Friday, September 14, 2007

Moral: Don’t write that stuff on the company computer

Here’s a nugget for the employment bar from Banks v. Mario Industries of Virginia Inc., decided today by the Supreme Court: Disclaimers about no expectation of privacy in the use of company computers will be upheld, and attorney-client privilege is no help to an ex-employee on the point.

The Banks case was a business-tort claim against an employee who wanted to leave his employer and start a competing business.

He tapped out a memorandum outlining his plan, ideas and ambitions for his new business. He used his employer’s computer, printed it out on the office printer and erased the file from the hard drive. He sent the plan to his lawyer for review.

The guy left and followed through on the plan; the inevitable lawsuit followed. A computer forensics expert found the wiped file on the hard drive, and the info was used at trial, which the employer won more than $1.6 million in damages, including more than $50K in punitives.
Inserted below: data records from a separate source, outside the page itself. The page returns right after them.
Simulation summary

[DFT-r2SCAN] ordered Zn2Si0.5Ge0.5O4 (F-43m): ΔE_f = -1.93 eV atom⁻¹
[DFT-HSE06] LiLu2O3H (Immm): calculated band gap = 3.36 eV
[DFT-PBEsol] Cr3Ta4 (I4/mmm), same cell size and shape as Ta4Mo3 (remark: without LO-TO splitting): ω_max(Γ) = 240 cm^-1
[DFT (LDA)] MoP (P-6m2) (remark: without LO-TO splitting): ω_max(Γ) = 422 cm^-1; vs expt.: highest zone-centre phonon = 409 cm⁻¹ (single crystal, Raman at room temperature)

CaWN2 (P6_3/mmc) by DFT (PBE) → V/N 11 Å³ per atom
Sc3Zr (P6_3/mmc) by DFT (PBE) → V/N 24 Å³ per atom
MnIrBe2 (Fm-3m) by r2SCAN meta-GGA → V/N 11 Å³ per atom
TlBiTe2 (P-3m1) by r2SCAN+rVV10 → V/N 35 Å³ per atom
Pt7Pb (I4/mmm) by r2SCAN meta-GGA → calculated band gap 0.0 eV
TlLaHf2S6 (P2_1/m) by r2SCAN+rVV10 → magnetic moment 0.0 Bohr magnetons per atom
NiAsP (P2_13) by r2SCAN meta-GGA → V/N 15 Å³ per atom
Eu3Cu2P2N (I4/mmm) by r2SCAN+U, with Eu²⁺ and U = 5 eV → energy position of the first unoccupied 4f state from r²SCAN+U 9.3 eV, r2SCAN+U energy of the highest occupied 4f state -0.5 eV
LiMn4O5 (C2/m) by r2SCAN meta-GGA → density ρ 5.08 g/cm3, energy above the convex hull of competing phases 24 meV per atom, E_coh 4.87 eV atom⁻¹, DOS at the Fermi level 0.15 per eV per atom
LuBiO3 (Ccc2) by r2SCAN+rVV10 → formation energy per atom -2.5 eV atom⁻¹
NaBaSb (P6_3/mmc) by r2SCAN meta-GGA → density ρ 4.44 g/cm3, energy above the convex hull of competing phases 40 meV per atom, E_coh 2.92 eV atom⁻¹
VOs2 (Pnma) by r2SCAN meta-GGA → formation energy per atom -0.1 eV atom⁻¹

On appeal, the guy claimed error on admission of the memo, based on attorney-client privilege. The company let employees use office computers for personal business, but their handbook stated that there was no expectation of privacy in that use.

The court moved this point of evidence into the computer age. In a 1988 case, the court said that when parties allow their conversations to be overheard, any privilege is waived. Citing that decision, the court found it was OK to let the memo come in.